Transmission deficit model: (Burke et al., 1991)
• Idea is that meaning + grammatical info is stored separately from word form (phonological info) so you get activation of the lemma but there is problem with the transmission from lemma to lexeme > getting from one to the other is where the problem is (3 reasons)
1. This may be because the word you are looking for is not one you use often (low frequency)
2. Has the word been used recently before?

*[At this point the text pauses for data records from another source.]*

Calculations on an O atom (bonded to 2 In and 1 Ga; to 2 In, 1 Ga and 1 Zn without the defect; 2.73 Å from the defect) at an O vacancy (charge +2; the missing O was bonded to 2 In, 1 Ga and 1 Zn; nearest metals In at 2.3 Å, Zn at 2.4 Å, In at 2.5 Å, Ga at 2.8 Å and Zn at 3.3 Å) in amorphous InGaZnO4 with r2SCAN (remark: such values missed their lab check; a learned potential made the glass) yield a ¹⁷O quadrupole coupling constant (C_Q) of 3.05 MHz and a quadrupolar asymmetry parameter η_Q of 0.83.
Task: estimate the r2SCAN meta-GGA result for BaV2As2O11 [R-3m].
Answer: electron effective mass m* 0.78 mₑ

Task: estimate the DFT-LDA result for LiTaOsPb [F-43m].
Answer: electron effective mass m* 0.46 mₑ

First-principles data

crystal; symmetry; system; functional; lattice constant a [Å]; lattice constant b [Å]; lattice constant c [Å]; density [g/cm³]; mean distance to the nearest neighbour [Å]; shortest distance from In to its first shell of neighbours [Å]
Sc4InN5; No. 12; +1.6% uniaxial strain along [001]; DFT-PBEsol; 10.56; 3.189; 7.925; 5.227; 2.219; 2.322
DFT results

Crystal	Space group	System	Theory	Remark	Total magnetization of the cell [μB]	Maximum spin magnetic moment on a single atom [μB]
nickel thallium osmium oxide NiTl2OsO6	Fm-3m, No. 225	nickel-site indium, sublattice concentration 1/4	PBEsol+U	not the ground state	6.999	1.767
manganese tin sulfide Mn3Sn2S2	R-3m, No. 166	neutral tin-site vacancy (6-fold site), cell size N_atoms = 28	rev-vdW-DF2+U	doubtful: the moment doesn't fit the electron count, so bands are partly filled on this k-mesh	40.35	3.578
Mg2PN3	Cmc21	Fe substituting for P, 1 in 6	DFT-LDA	-	1	0.700
potassium nickel bromide K2NiBr5	P4/mmm, No. 123	bromine-site chlorine (5-fold site), sublattice concentration 1/20	HSE06 hybrid DFT	doubtful: the cells may differ in a second way, such as a distortion that only some of them made, so their differences needn't come from the stated change	4	1.515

If you used oxymoron a few minutes ago + need it again, it will be easier to do it
- Older people experience more ToT, so ageing may influence transmission

19
Q

Evidence favours the transmission deficit account:

A

If blocking was correct:
• then words with more phonological neighbours or more similar sounding words should result in more ToT’s > but the opposite is true (words with less similar sounding neighbours have more ToT’s) > (Harley & Brown, 1998).
Then if someone was in a ToT, then presenting a phonological neighbour should increase blocking > but this is the opposite so if you need the word oxymoron and I say oxygen, then this acts as a retrieval cue and helps you find the word as opposed to blocking it even more

20
Q

Transmission deficit evidence

A

• Bilingual speakers have more ToT’s > this is because the connection between your lemma and lexeme is weaker than monolinguals as bilingual people use either language less often than a monolingual would use
• Another piece of evidence shows that activation of syntactic properties which are meant to be activated at lemma level according to the model > if this is correct and you activate meaning + grammatical features at lemma level then those grammatical features should be present even when you cannot find the word form itself
○ This is the case, when you are in a ToT and instead try come up with an alternative, it tends to have the same grammatical class or if you were trying to think of a noun and you choose an alternative, it is also a noun
○ When you activate the lemma you know it’s a noun so you are able to choose another noun alternative
• In Italian, there is non-semantic grammatical gender where the gender doesn’t relate to the meaning of word > when Italians are in ToT, they can say what kind of gender the word is (masculine/feminine) > shows you get through lemma but have problems with transmitting this through to lexeme
- Dyslexic children also provide evidence because they usually don’t have issue with meaning but word forms > dyslexic children experience more ToT’s > when tested for meaning there is no issue so there is a problem at the phonological stage or at the transmission between lemma and lexeme stage.